(TASK DIRECTIONS) The response should be the complete listing below, unchanged.

(INFORMATION PROVIDED)
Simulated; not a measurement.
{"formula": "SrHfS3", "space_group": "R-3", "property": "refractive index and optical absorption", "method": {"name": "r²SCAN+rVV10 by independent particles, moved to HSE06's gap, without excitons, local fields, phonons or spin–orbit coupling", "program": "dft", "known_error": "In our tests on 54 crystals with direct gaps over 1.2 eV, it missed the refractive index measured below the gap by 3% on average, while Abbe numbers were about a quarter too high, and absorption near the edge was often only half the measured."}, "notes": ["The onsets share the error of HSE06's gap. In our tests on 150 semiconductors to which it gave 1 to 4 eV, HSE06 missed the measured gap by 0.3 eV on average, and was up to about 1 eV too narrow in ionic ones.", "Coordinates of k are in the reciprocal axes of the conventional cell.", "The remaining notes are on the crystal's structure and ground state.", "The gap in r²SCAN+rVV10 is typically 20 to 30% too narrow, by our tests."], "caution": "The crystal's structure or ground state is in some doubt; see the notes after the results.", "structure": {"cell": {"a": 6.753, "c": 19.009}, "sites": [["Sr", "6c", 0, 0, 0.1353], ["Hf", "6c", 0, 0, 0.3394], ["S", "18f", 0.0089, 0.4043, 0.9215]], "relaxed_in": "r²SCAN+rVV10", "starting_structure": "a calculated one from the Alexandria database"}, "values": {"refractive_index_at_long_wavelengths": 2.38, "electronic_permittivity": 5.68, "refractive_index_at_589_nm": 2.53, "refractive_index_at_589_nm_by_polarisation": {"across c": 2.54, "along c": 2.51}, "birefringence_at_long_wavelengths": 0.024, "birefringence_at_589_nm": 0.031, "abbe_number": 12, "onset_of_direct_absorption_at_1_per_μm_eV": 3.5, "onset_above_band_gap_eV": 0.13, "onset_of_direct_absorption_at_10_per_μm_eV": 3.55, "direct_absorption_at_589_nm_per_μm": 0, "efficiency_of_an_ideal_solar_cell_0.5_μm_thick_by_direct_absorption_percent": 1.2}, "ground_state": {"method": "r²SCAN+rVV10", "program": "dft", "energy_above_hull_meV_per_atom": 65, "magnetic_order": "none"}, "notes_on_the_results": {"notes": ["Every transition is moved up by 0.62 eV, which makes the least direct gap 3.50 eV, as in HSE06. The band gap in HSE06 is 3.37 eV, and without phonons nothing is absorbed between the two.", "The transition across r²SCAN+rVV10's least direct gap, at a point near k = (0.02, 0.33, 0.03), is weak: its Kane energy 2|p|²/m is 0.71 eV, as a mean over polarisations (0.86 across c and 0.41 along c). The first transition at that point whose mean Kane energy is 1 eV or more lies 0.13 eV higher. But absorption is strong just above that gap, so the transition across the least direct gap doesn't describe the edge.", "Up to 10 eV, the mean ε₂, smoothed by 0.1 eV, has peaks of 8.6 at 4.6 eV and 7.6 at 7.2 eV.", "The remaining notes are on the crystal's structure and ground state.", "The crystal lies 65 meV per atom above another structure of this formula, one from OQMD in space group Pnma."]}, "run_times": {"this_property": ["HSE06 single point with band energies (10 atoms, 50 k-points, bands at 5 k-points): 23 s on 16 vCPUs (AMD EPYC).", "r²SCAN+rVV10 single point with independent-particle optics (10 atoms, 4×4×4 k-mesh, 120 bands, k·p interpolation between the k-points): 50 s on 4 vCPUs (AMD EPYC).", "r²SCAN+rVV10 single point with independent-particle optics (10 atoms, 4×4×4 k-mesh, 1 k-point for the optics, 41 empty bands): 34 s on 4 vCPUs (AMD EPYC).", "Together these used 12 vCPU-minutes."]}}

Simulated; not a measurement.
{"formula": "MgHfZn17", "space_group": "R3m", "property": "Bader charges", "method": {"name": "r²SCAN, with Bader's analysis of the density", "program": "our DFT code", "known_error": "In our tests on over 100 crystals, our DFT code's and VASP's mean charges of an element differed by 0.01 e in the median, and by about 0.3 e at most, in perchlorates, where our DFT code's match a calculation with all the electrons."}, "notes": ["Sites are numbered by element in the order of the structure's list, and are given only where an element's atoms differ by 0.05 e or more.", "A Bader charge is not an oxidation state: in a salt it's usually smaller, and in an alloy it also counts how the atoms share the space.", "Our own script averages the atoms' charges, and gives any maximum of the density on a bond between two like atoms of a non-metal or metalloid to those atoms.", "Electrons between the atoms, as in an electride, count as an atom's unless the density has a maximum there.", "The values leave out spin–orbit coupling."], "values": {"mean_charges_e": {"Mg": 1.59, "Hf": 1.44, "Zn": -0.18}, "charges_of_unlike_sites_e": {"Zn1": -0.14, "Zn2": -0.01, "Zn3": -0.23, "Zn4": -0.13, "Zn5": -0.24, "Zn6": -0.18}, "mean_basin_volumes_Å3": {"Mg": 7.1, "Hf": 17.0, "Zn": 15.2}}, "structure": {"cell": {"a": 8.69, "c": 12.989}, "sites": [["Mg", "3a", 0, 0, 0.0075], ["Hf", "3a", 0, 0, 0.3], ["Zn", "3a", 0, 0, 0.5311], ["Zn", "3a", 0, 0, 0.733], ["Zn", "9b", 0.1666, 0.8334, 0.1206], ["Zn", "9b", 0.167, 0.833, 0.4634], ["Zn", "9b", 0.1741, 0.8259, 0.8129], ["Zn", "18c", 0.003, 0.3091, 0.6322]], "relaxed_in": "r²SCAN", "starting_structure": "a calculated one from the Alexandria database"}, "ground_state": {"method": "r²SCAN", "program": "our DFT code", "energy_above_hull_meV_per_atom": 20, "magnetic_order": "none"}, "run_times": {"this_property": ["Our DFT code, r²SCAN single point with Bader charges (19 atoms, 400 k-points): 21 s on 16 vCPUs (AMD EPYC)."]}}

(ANSWER SPACE)
Simulated; not a measurement.
{"formula": "SrHfS3", "space_group": "R-3", "property": "refractive index and optical absorption", "method": {"name": "r²SCAN+rVV10 by independent particles, moved to HSE06's gap, without excitons, local fields, phonons or spin–orbit coupling", "program": "dft", "known_error": "In our tests on 54 crystals with direct gaps over 1.2 eV, it missed the refractive index measured below the gap by 3% on average, while Abbe numbers were about a quarter too high, and absorption near the edge was often only half the measured."}, "notes": ["The onsets share the error of HSE06's gap. In our tests on 150 semiconductors to which it gave 1 to 4 eV, HSE06 missed the measured gap by 0.3 eV on average, and was up to about 1 eV too narrow in ionic ones.", "Coordinates of k are in the reciprocal axes of the conventional cell.", "The remaining notes are on the crystal's structure and ground state.", "The gap in r²SCAN+rVV10 is typically 20 to 30% too narrow, by our tests."], "caution": "The crystal's structure or ground state is in some doubt; see the notes after the results.", "structure": {"cell": {"a": 6.753, "c": 19.009}, "sites": [["Sr", "6c", 0, 0, 0.1353], ["Hf", "6c", 0, 0, 0.3394], ["S", "18f", 0.0089, 0.4043, 0.9215]], "relaxed_in": "r²SCAN+rVV10", "starting_structure": "a calculated one from the Alexandria database"}, "values": {"refractive_index_at_long_wavelengths": 2.38, "electronic_permittivity": 5.68, "refractive_index_at_589_nm": 2.53, "refractive_index_at_589_nm_by_polarisation": {"across c": 2.54, "along c": 2.51}, "birefringence_at_long_wavelengths": 0.024, "birefringence_at_589_nm": 0.031, "abbe_number": 12, "onset_of_direct_absorption_at_1_per_μm_eV": 3.5, "onset_above_band_gap_eV": 0.13, "onset_of_direct_absorption_at_10_per_μm_eV": 3.55, "direct_absorption_at_589_nm_per_μm": 0, "efficiency_of_an_ideal_solar_cell_0.5_μm_thick_by_direct_absorption_percent": 1.2}, "ground_state": {"method": "r²SCAN+rVV10", "program": "dft", "energy_above_hull_meV_per_atom": 65, "magnetic_order": "none"}, "notes_on_the_results": {"notes": ["Every transition is moved up by 0.62 eV, which makes the least direct gap 3.50 eV, as in HSE06. The band gap in HSE06 is 3.37 eV, and without phonons nothing is absorbed between the two.", "The transition across r²SCAN+rVV10's least direct gap, at a point near k = (0.02, 0.33, 0.03), is weak: its Kane energy 2|p|²/m is 0.71 eV, as a mean over polarisations (0.86 across c and 0.41 along c). The first transition at that point whose mean Kane energy is 1 eV or more lies 0.13 eV higher. But absorption is strong just above that gap, so the transition across the least direct gap doesn't describe the edge.", "Up to 10 eV, the mean ε₂, smoothed by 0.1 eV, has peaks of 8.6 at 4.6 eV and 7.6 at 7.2 eV.", "The remaining notes are on the crystal's structure and ground state.", "The crystal lies 65 meV per atom above another structure of this formula, one from OQMD in space group Pnma."]}, "run_times": {"this_property": ["HSE06 single point with band energies (10 atoms, 50 k-points, bands at 5 k-points): 23 s on 16 vCPUs (AMD EPYC).", "r²SCAN+rVV10 single point with independent-particle optics (10 atoms, 4×4×4 k-mesh, 120 bands, k·p interpolation between the k-points): 50 s on 4 vCPUs (AMD EPYC).", "r²SCAN+rVV10 single point with independent-particle optics (10 atoms, 4×4×4 k-mesh, 1 k-point for the optics, 41 empty bands): 34 s on 4 vCPUs (AMD EPYC).", "Together these used 12 vCPU-minutes."]}}

Simulated; not a measurement.
{"formula": "MgHfZn17", "space_group": "R3m", "property": "Bader charges", "method": {"name": "r²SCAN, with Bader's analysis of the density", "program": "our DFT code", "known_error": "In our tests on over 100 crystals, our DFT code's and VASP's mean charges of an element differed by 0.01 e in the median, and by about 0.3 e at most, in perchlorates, where our DFT code's match a calculation with all the electrons."}, "notes": ["Sites are numbered by element in the order of the structure's list, and are given only where an element's atoms differ by 0.05 e or more.", "A Bader charge is not an oxidation state: in a salt it's usually smaller, and in an alloy it also counts how the atoms share the space.", "Our own script averages the atoms' charges, and gives any maximum of the density on a bond between two like atoms of a non-metal or metalloid to those atoms.", "Electrons between the atoms, as in an electride, count as an atom's unless the density has a maximum there.", "The values leave out spin–orbit coupling."], "values": {"mean_charges_e": {"Mg": 1.59, "Hf": 1.44, "Zn": -0.18}, "charges_of_unlike_sites_e": {"Zn1": -0.14, "Zn2": -0.01, "Zn3": -0.23, "Zn4": -0.13, "Zn5": -0.24, "Zn6": -0.18}, "mean_basin_volumes_Å3": {"Mg": 7.1, "Hf": 17.0, "Zn": 15.2}}, "structure": {"cell": {"a": 8.69, "c": 12.989}, "sites": [["Mg", "3a", 0, 0, 0.0075], ["Hf", "3a", 0, 0, 0.3], ["Zn", "3a", 0, 0, 0.5311], ["Zn", "3a", 0, 0, 0.733], ["Zn", "9b", 0.1666, 0.8334, 0.1206], ["Zn", "9b", 0.167, 0.833, 0.4634], ["Zn", "9b", 0.1741, 0.8259, 0.8129], ["Zn", "18c", 0.003, 0.3091, 0.6322]], "relaxed_in": "r²SCAN", "starting_structure": "a calculated one from the Alexandria database"}, "ground_state": {"method": "r²SCAN", "program": "our DFT code", "energy_above_hull_meV_per_atom": 20, "magnetic_order": "none"}, "run_times": {"this_property": ["Our DFT code, r²SCAN single point with Bader charges (19 atoms, 400 k-points): 21 s on 16 vCPUs (AMD EPYC)."]}}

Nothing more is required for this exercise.